Home ownership is an important part of the American Dream. Often, it is taken as a symbol of prosperity and success, the pursuit of which are guaranteed in the US Declaration of Independence. As sure as death, however, there is a price we have to pay for our properties. It is called the property tax. The tax is imposed and administered by local governments, and is typically based on the assessed value of the property multiplied by the appropriate tax rate. It is levied annually although payment may be in installments within the taxable year.
There may be times, however, when homeowners, for one reason or another, struggle to meet their tax obligations. Although local tax units offer easy payment options to homeowners, such as installment payments or the opening of an escrow account for the taxes, many homeowners take out property tax loans to pay off their tax liabilities.
This is particularly true in Texas, where delinquent tax liens are not sold but pursued directly by the government. This means that if the tax continues to remain unpaid, it is the government that forecloses the property. In other states, the local taxing units are allowed to sell delinquent tax liens to private companies, which then assume the right to collect the unpaid taxes and to foreclose if these are not settled.
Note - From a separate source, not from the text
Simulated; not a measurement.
{"formula": "TiSe", "space_group": "P2_1/m", "property": "orbital make-up of the electronic states", "method": {"name": "r²SCAN+rVV10, with Löwdin's projections of the states", "program": "our DFT code", "known_error": "In our tests on 61 crystals, our DFT code and VASP agreed within 0.05 eV on a centre and 1 point on a share nine times in ten, but another choice of orbitals often changes a share by 10 to 60% of itself, and typically moves a centre by 0.1 eV, or by 0.3 for an early metal's d and 0.7 for a metal's p."}, "notes": ["Our DFT code projects the states on free atoms' orbitals, made orthogonal by Löwdin's method, and our own script averages over energy, so counts and shares are approximate.", "A shell's centre is the mean energy of the middle 80% of its filled states, over all its element's atoms, and its marks are the means around their 10% and 90% points. Its count includes its share of the bonds, so a formally empty shell has one too.", "Energies are from the Fermi level, and states are counted down to −17 eV. A shell may have gaps between its marks, so its centre is a mean and needn't be a level. Weight in a distant band can pull a mark far out, and the centre too.", "Densities of states are of both spins, and are converged to about 5%, except beside narrow peaks and in dips. Those at the Fermi level are averaged over about 0.1 eV, so beside a steep edge they take in its tail.", "The rest of the states lies in shells that aren't named, such as most elements' outer s, or in no orbital, as between the atoms. Most metals' empty p shells aren't projected on, so their neighbours' counts and shares take in part of that weight.", "These states are calculated without spin–orbit coupling, which would split Se 4p."], "values": {"filled_shells": {"Ti 3d": {"electrons_per_atom": 3.0, "centre_eV": -2.48, "lower_mark_eV": -6.5, "upper_mark_eV": -0.3}, "Se 4p": {"electrons_per_atom": 4.5, "centre_eV": -4.68, "lower_mark_eV": -6.4, "upper_mark_eV": -3.0}}, "states_at_the_fermi_level_per_eV_per_atom": 0.49, "mean_states_per_eV_per_atom_in_ranges_from_the_fermi_level": {"−1.5 to 0 eV": 0.44, "−0.3 to 0 eV": 0.67, "0 to 0.3 eV": 0.65, "0 to 1.5 eV": 1.12}, "shares_at_the_fermi_level_percent": {"Ti 3d": 87, "Se 4p": 8, "the rest": 5}, "states_at_the_fermi_level_per_eV_per_atom_of_its_element": {"Ti 3d": 0.85, "Se 4p": 0.078}}, "structure": {"cell": {"a": 3.392, "b": 3.387, "c": 6.427, "beta": 90.53}, "sites": [["Ti", "2e", 0.2416, 0.25, 0.1303], ["Se", "2e", 0.2537, 0.25, 0.7157]], "relaxed_in": "r²SCAN+rVV10", "starting_structure": "a calculated one from the Alexandria database"}, "ground_state": {"method": "r²SCAN+rVV10", "program": "our DFT code", "energy_above_hull_meV_per_atom": 73, "magnetic_order": "none"}, "notes_on_the_results": {"notes": ["Within 1.5 eV of the Fermi level the density of states, per eV and atom and averaged over about 0.1 eV, is highest (1.49) at the upper end of that range. Within 1.5 eV of the Fermi level it is lowest (0.18) at −0.55 eV.", "The remaining notes are on the crystal's structure and ground state.", "The crystal lies 73 meV per atom above another structure of this formula, one built by analogy with a form of TiS, in space group P-6m2.", "Another structure of this formula, a measured one (COD 1538229) in space group Pnma, lies 54 meV per atom below the crystal."]}, "run_times": {"this_property": ["Our DFT code, r²SCAN+rVV10 single point with density of states (4 atoms, 726 k-points, 3,610-point k-mesh for the density of states): 14 s on 16 vCPUs (AMD EPYC)."]}}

In order to avoid foreclosure by the Texas local government unit, private lenders enter the picture with their property tax loans. These loans are made out to homeowners for the full amount of their tax delinquency plus closing costs and interests. Repayment schemes are usually on a multi-year basis to make them easier on the homeowners’ budgets. The lien is thus transferred to the lender, which gives him the right to foreclose the property if the loan is not paid or the owner violates the contract.
Mortgage liens take a back seat to tax liens, so that in the event that the original mortgagor forecloses, the claim of the property tax lender will have to be covered first.